===== SUPPLIED TEXT

William Dampier became famous after his epic pirating travels were published in his book ‘A New Voyage Round the World’. This became an international best seller overnight and influenced many literary greats such as Coleridge (The Ancient Mariner), Swift (Gulliver’s Travels) and Defoe (Robinson Crusoe).

Join Western Australian Museum Maritime Archaeology curator, Dr Michael (Mack) McCarthy as he presents a public talk about the life and times of the pirate and hydrographer as part of The Harry Butler: In the Wild West lecture series.

In the late 1600s, Dampier convinced the British Admiralty to provide him with the vessel to further explore the uncharted east coast of New Holland via the Pacific Ocean, around Cape Horn. They hoped that he might also solve the mystery of the mythical Terra Australis during his journey.

“Delays with the fit-out and provisioning of Roebuck forced Dampier to take a much longer voyage via the Cape of Good Hope,” Dr McCarthy said.

“He first made landfall at a place he named ‘Sharks Bay’ and while on this coast he produced a chart and collected and described many plants, shells and other specimens including fish, marine mammals, reptiles, shells and one insect.”

==========

> _EXERCISE PROMPT_:
Answer these questions using the Dampier text.
1. What is the title of the book that made William Dampier famous?
2. The fit-out and provisioning of which vessel were delayed?
3. What name did Dampier give to the place where he first made landfall?

===== DATA SECTION

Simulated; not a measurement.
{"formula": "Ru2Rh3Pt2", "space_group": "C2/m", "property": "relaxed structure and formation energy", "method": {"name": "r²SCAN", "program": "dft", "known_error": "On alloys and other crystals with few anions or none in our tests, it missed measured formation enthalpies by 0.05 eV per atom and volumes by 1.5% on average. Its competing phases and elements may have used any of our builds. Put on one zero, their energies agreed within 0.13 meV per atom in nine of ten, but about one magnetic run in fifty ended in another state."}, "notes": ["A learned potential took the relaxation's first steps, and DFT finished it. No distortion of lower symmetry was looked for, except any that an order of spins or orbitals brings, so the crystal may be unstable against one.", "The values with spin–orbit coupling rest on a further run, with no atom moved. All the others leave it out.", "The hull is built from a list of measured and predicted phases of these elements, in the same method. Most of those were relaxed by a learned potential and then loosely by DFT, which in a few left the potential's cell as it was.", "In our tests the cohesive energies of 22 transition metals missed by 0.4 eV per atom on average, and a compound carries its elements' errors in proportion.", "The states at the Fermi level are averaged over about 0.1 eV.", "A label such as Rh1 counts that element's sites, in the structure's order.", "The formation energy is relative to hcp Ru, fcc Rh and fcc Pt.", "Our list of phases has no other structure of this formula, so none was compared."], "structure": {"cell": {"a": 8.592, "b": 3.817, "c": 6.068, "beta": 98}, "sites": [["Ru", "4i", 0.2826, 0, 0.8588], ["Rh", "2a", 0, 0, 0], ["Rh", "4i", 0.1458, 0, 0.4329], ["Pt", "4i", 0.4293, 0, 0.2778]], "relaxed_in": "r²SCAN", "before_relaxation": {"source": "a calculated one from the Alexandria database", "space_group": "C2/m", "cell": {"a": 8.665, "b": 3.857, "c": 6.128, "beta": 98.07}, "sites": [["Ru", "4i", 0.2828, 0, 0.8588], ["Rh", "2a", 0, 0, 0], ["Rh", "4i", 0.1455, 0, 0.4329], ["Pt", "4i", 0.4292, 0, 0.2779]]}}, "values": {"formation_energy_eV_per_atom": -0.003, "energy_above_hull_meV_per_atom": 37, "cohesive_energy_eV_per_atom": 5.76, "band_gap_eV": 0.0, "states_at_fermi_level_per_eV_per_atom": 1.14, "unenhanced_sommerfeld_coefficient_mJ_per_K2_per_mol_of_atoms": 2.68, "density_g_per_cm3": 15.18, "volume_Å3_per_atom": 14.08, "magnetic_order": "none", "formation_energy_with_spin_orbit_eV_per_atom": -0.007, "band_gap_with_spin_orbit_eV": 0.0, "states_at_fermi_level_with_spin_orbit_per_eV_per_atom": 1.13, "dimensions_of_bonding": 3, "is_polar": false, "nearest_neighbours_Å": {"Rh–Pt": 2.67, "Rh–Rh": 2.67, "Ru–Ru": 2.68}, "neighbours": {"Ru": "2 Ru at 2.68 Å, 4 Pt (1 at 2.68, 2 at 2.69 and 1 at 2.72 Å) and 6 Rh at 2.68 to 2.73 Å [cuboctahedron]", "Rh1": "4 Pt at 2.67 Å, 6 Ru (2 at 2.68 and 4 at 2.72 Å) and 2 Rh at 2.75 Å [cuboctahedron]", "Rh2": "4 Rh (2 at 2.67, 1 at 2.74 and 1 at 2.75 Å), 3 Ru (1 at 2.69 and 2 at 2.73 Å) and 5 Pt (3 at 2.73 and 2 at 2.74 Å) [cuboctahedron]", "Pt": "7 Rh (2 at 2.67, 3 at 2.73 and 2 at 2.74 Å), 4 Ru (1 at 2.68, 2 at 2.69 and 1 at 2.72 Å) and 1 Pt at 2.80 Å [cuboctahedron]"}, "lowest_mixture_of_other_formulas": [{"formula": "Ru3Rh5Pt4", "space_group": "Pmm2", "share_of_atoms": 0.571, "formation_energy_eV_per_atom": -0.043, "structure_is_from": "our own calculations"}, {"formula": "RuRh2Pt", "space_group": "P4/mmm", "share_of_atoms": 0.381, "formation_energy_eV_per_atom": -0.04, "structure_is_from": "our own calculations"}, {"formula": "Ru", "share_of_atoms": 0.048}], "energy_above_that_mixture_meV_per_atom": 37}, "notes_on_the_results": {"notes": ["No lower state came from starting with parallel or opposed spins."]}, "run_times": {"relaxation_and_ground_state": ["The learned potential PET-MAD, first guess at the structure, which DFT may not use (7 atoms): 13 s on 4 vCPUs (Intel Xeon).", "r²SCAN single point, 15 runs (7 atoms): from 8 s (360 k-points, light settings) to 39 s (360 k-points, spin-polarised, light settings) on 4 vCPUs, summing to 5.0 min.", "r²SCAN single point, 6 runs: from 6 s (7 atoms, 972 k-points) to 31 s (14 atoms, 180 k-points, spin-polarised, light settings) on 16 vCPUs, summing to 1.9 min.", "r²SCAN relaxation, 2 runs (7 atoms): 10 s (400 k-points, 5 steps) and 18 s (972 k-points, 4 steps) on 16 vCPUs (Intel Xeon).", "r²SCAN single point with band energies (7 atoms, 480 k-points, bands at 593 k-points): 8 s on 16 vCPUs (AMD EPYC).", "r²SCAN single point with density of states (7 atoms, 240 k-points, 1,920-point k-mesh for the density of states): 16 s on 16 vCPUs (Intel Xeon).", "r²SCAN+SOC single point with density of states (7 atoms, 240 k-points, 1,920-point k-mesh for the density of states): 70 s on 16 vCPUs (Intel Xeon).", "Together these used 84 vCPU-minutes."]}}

==========

> _WRITTEN ANSWER_:
1. 'A New Voyage Round the World'
2. Roebuck
3. 'Sharks Bay'